According to the phext notes and script below, under what license is extract.ps1 released?
---------- Excerpted text
Note that you can't refer to a phext address while editing a component that the address depends upon - so that will take some getting used to.

as a reminder, you can edit the following areas of a phext research document without impacting the fingerprint:
* intro
* foundations
* appendix
* discussion
* references
* citations

phextv1.code
------------

note: you can place comments in the code region prior to the start of a script. they will be ignored.
once you start extracting files, you should assume that all content will be exported.

# phextv1.file: extract.ps1
# Copyright: (c) 2024 Will Bickford
# License: MIT
# Purpose: extracts scripts from phext research documents
param(
  [string] $file,
  [switch] $force
)
if (-not (Test-Path $file)) {
    Write-Error "Unable to locate $file."
    exit(1)
}
$SCROLL_BREAK = [char]0x17
$scrolls = (Get-Content -raw $file) -split $SCROLL_BREAK
if ($scrolls.Count -ne 3) {
  Write-Error "Invalid phext research file"
  exit 1
}
$scroll1 = $scrolls[1] -split '\n'
$lines = $scroll1.Count
Write-Host "Scanning $lines for code..."

if ($lines -gt 1000000) {
  Write-Error "refusing to parse your spew"
  exit 1
}

$parsing = $false
$script = ""
$output = @{}
foreach ($line in $scroll1) {
  if ($line -match "^phextv1.code$") {
    $parsing = $true
  }
  if ($line -match "^phextv1.results$") {
    $parsing = $false
  }

  if ($line -match "^# phextv1.file: ") {
    $script = $line -replace "^# phextv1\.file: ",""    
    $output[$script] = @()
--------------------
---------- Supplied material
Computed values

r²SCAN gives MnNiPt3 (space group Cmcm) a mean Bader charge on manganese atoms of 1.05 e, a mean Bader charge on nickel atoms of 0.36 e and a mean Bader charge on platinum atoms of -0.47 e. r²SCAN gives BeS2Zn (space group Pmn21) an energy separation between the two highest valence bands of 0.13 eV. r2SCAN+rVV10 predicts that BaRh2Sb (space group R-3m) has an imaginary part of the dielectric constant due to interband transitions at 3 eV of 12 and an imaginary part of the dielectric constant due to interband transitions at 5 eV of 4.8. r²SCAN gives neodymium(III) sulfate (space group C2/c) (remark: 4f levels left out) a computed dE_g^dir/d ln V of -3.05 eV and a bulk modulus B of 61.1 GPa. r²SCAN predicts that MgSiZn (space group F-43m) has a mean Bader charge on magnesium atoms of 1.60 e, a mean Bader charge on zinc atoms of 0.09 e and a mean Bader charge on silicon atoms of -1.69 e. r2SCAN+rVV10 predicts that Cl8Cu2RbZr (space group P-1) has an n-type DOS effective mass of 8.4 m₀, a CB effective density of states at 300 K of 6.1e+20 cm^-3, an energy separation to the next conduction band of the same spin of 1.78 eV, a hole effective mass of 23 m₀, a m*_DOS,h of 12 m₀ and an effective density of states for holes at T = 300 K of 1.1e+21 cm^-3. r2SCAN+rVV10 predicts that K2MgTe6U2 (space group C2/m) has a Drude plasma energy ħΩ_p of 0.22 eV, a root mean square (RMS) electron velocity on the Fermi surface of 0.89 ×10⁵ m/s, a plasma frequency along the direction where it is lowest of 0.02 eV, a Drude plasma energy (maximum over directions) of 0.30 eV, a resistivity × MFP along the best axis of 554 ×10⁻¹⁶ Ω m² and a degree of transport spin polarisation of 100 %. r²SCAN predicts that AlCaIr2Ta (space group I-4m2) has a Ca 3d partial density of states at the Fermi level per eV per Ca atom of 0.36, a Ta 5d partial density of states at the Fermi level per eV per Ta atom of 0.92, an Ir 5d partial density of states at the Fermi level per eV per Ir atom of 0.40 and an Al 3p partial density of states at the Fermi level per eV per Al atom of 0.56. r²SCAN predicts that Co2H6PaV (space group R-3m) has a protactinium 6d occupation number per atom of 3.1, a normalized first moment of the occupied Pa 6d projected density of states about EF of -4.78 eV, a protactinium 5f occupation number per atom of 1.8, a normalized first moment of the occupied Pa 5f projected density of states about EF of -1.85 eV, a vanadium 3d occupation number per atom of 3.9 and a normalized first moment of the occupied V 3d projected density of states about EF of -2.46 eV. r²SCAN gives CrRh5Ir2 (space group I4/mmm) a 450 nm reflectance of 72 %, a 550 nm reflectance of 76 %, a 633 nm reflectance of 76 % and a 650 nm reflectance of 76 %. r²SCAN predicts that Au6InSb2Sr (space group Cmcm) has a cell volume per atom of 23.6 A^3/atom. r2SCAN+rVV10 gives BiKPb (space group Imm2) a N(EF) with SOC of 0.18 per eV per atom. r²SCAN gives Ag2BaGaSn (space group Imm2) a G of 20.5 GPa, an E-modulus of 54.6 GPa, a Poisson's coefficient ν of 0.33, a density ρ of 7.15 g/cc, a bulk modulus B of 53.0 GPa and a universal elastic anisotropy (AU) of 0.89. r²SCAN predicts that Al3Ba8 (space group P-1) has a NN Ba–Al separation of 3.51 Å. r²SCAN gives Ga8Ir3Yb3 (space group Immm) (remark: metallic, and in good metals electrons carry most of the heat) a bulk/shear modulus ratio of 1.83, a longitudinal sound velocity of 3.91 km/s, a transverse speed of sound of 2.20 km/s, an average speed of sound of 2.45 km/s, a ΘD of 279 K and a κ_min of 0.68 W m⁻¹ K⁻¹. r²SCAN gives Eu2LiSi3 (space group C2/m) a stiffness coefficient c44 of 51.7 GPa, a stiffness coefficient c55 of 44.8 GPa, a stiffness coefficient c66 of 44.0 GPa, a stiffness coefficient c15 of 3.1 GPa, a stiffness coefficient c25 of -6.9 GPa and a stiffness coefficient c35 of 7.4 GPa. r²SCAN predicts that Al4Au3PtSr2 (space group P-4m2) has a NN Au–Al separation of 2.55 Å, a NN Pt–Al separation of 2.55 Å and a NN Sr–Pt separation of 3.40 Å. r²SCAN gives Ca2InPd4Sb3 (space group P-4m2) a N(EF) with SOC of 0.47 per eV per atom. r2SCAN+rVV10 predicts that NbS8Ta3 (space group R-3m) (remark: metallic, and in good metals electrons carry most of the heat) has a bulk/shear modulus ratio of 1.78, a longitudinal sound velocity of 3.65 km/s, a transverse speed of sound of 2.07 km/s, an average speed of sound of 2.30 km/s, a ΘD of 252 K and a κ_min of 0.59 W m⁻¹ K⁻¹. r²SCAN predicts that P2ScY (space group R-3m) has a mean Bader charge on yttrium atoms of 1.83 e, a mean Bader charge on scandium atoms of 1.73 e and a mean Bader charge on phosphorus atoms of -1.78 e. r2SCAN+rVV10 predicts that C10H18CaCl2F2N2O4 (space group P21) has an effective electron mass in the a direction of 4.2 m₀ and an effective electron mass in the b direction of 27 m₀. r²SCAN gives Ni2PtY5 (space group I4/mcm) a mean Bader basin volume V_Bader of Y of 18.4 Å³, a mean Bader basin volume V_Bader of Ni of 25.9 Å³ and a mean Bader basin volume V_Bader of Pt of 41.2 Å³. r²SCAN predicts that Cs2CdSnCl6 (space group Fm-3m) has a r2SCAN band gap before spin-orbit correction of 2.10 eV. r²SCAN gives In4IrPdSr2 (space group Amm2) an iridium 5d occupation number per atom of 8.3, a normalized first moment of the occupied Ir 5d projected density of states about EF of -2.10 eV, a palladium 4d occupation number per atom of 9.4, a normalized first moment of the occupied Pd 4d projected density of states about EF of -3.18 eV, an indium 5s occupation number per atom of 1.3 and a normalized first moment of the occupied In 5s projected density of states about EF of -5.65 eV.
--------------------
**Answer for the task:**
MIT